* PROBLEM
In the entries below, which lines run from the one containing "C66 [GPa] |" to the one containing "Within r²SCAN, B2"? Copy exactly those lines, ends included, and no others.

[Stored items]
▬▬▬

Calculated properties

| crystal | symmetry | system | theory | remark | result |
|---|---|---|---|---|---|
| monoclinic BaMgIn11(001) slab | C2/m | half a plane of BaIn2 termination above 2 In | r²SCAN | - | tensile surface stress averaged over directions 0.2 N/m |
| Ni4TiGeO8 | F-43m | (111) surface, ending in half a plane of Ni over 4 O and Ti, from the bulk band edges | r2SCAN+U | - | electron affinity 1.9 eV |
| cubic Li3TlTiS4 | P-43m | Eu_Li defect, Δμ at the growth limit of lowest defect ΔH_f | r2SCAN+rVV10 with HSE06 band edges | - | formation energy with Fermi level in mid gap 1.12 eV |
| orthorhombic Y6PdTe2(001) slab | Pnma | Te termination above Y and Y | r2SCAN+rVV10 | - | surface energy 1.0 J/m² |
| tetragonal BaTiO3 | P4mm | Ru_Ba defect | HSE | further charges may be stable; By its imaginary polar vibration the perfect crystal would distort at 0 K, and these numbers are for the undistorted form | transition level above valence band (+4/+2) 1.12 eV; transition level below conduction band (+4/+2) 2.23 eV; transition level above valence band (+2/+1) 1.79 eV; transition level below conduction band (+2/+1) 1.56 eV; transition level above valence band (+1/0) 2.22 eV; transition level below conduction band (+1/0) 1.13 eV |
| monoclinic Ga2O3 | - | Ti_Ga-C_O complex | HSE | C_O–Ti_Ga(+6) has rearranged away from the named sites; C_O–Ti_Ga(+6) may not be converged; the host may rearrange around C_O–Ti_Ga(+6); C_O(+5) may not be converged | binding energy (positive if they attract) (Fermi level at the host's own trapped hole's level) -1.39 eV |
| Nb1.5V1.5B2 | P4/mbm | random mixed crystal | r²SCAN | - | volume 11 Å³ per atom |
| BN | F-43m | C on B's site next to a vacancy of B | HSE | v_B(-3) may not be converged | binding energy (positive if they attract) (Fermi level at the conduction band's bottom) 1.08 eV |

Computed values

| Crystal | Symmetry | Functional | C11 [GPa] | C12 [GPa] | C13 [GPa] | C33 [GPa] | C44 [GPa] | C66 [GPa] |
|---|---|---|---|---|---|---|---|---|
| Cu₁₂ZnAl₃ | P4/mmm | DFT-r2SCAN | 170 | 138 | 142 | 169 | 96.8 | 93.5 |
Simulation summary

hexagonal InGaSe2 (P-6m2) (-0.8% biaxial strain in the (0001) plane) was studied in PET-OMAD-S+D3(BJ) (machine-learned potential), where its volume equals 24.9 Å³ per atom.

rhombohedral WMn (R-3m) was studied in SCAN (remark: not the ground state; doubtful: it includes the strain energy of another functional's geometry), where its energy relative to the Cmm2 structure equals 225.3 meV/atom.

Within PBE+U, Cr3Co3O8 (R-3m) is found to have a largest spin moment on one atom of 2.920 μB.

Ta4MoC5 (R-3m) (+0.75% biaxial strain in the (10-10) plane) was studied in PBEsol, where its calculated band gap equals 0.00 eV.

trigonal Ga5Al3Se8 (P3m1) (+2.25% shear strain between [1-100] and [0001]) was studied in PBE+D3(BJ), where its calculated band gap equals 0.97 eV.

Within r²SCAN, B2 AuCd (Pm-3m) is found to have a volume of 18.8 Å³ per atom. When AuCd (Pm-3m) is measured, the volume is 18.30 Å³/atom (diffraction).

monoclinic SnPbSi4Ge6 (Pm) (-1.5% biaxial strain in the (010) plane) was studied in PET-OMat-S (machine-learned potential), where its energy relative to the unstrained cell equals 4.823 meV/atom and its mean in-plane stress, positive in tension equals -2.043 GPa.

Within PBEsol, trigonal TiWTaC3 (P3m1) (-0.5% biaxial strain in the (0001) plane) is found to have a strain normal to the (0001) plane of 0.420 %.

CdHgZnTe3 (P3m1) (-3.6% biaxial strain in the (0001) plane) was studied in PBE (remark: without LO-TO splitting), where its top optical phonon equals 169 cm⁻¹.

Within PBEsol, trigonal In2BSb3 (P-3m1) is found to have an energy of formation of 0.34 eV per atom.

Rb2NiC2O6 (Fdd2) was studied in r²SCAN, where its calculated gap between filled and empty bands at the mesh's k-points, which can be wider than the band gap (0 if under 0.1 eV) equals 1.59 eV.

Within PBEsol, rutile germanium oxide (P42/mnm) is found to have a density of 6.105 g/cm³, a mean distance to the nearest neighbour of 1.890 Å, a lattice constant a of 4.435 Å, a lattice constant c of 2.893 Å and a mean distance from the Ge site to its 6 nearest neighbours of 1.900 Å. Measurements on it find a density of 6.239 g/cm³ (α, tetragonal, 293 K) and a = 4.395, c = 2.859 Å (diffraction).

▬▬▬

* TASK SOLUTION
| Crystal | Symmetry | Functional | C11 [GPa] | C12 [GPa] | C13 [GPa] | C33 [GPa] | C44 [GPa] | C66 [GPa] |
|---|---|---|---|---|---|---|---|---|
| Cu₁₂ZnAl₃ | P4/mmm | DFT-r2SCAN | 170 | 138 | 142 | 169 | 96.8 | 93.5 |
Simulation summary

hexagonal InGaSe2 (P-6m2) (-0.8% biaxial strain in the (0001) plane) was studied in PET-OMAD-S+D3(BJ) (machine-learned potential), where its volume equals 24.9 Å³ per atom.

rhombohedral WMn (R-3m) was studied in SCAN (remark: not the ground state; doubtful: it includes the strain energy of another functional's geometry), where its energy relative to the Cmm2 structure equals 225.3 meV/atom.

Within PBE+U, Cr3Co3O8 (R-3m) is found to have a largest spin moment on one atom of 2.920 μB.

Ta4MoC5 (R-3m) (+0.75% biaxial strain in the (10-10) plane) was studied in PBEsol, where its calculated band gap equals 0.00 eV.

trigonal Ga5Al3Se8 (P3m1) (+2.25% shear strain between [1-100] and [0001]) was studied in PBE+D3(BJ), where its calculated band gap equals 0.97 eV.

Within r²SCAN, B2 AuCd (Pm-3m) is found to have a volume of 18.8 Å³ per atom. When AuCd (Pm-3m) is measured, the volume is 18.30 Å³/atom (diffraction).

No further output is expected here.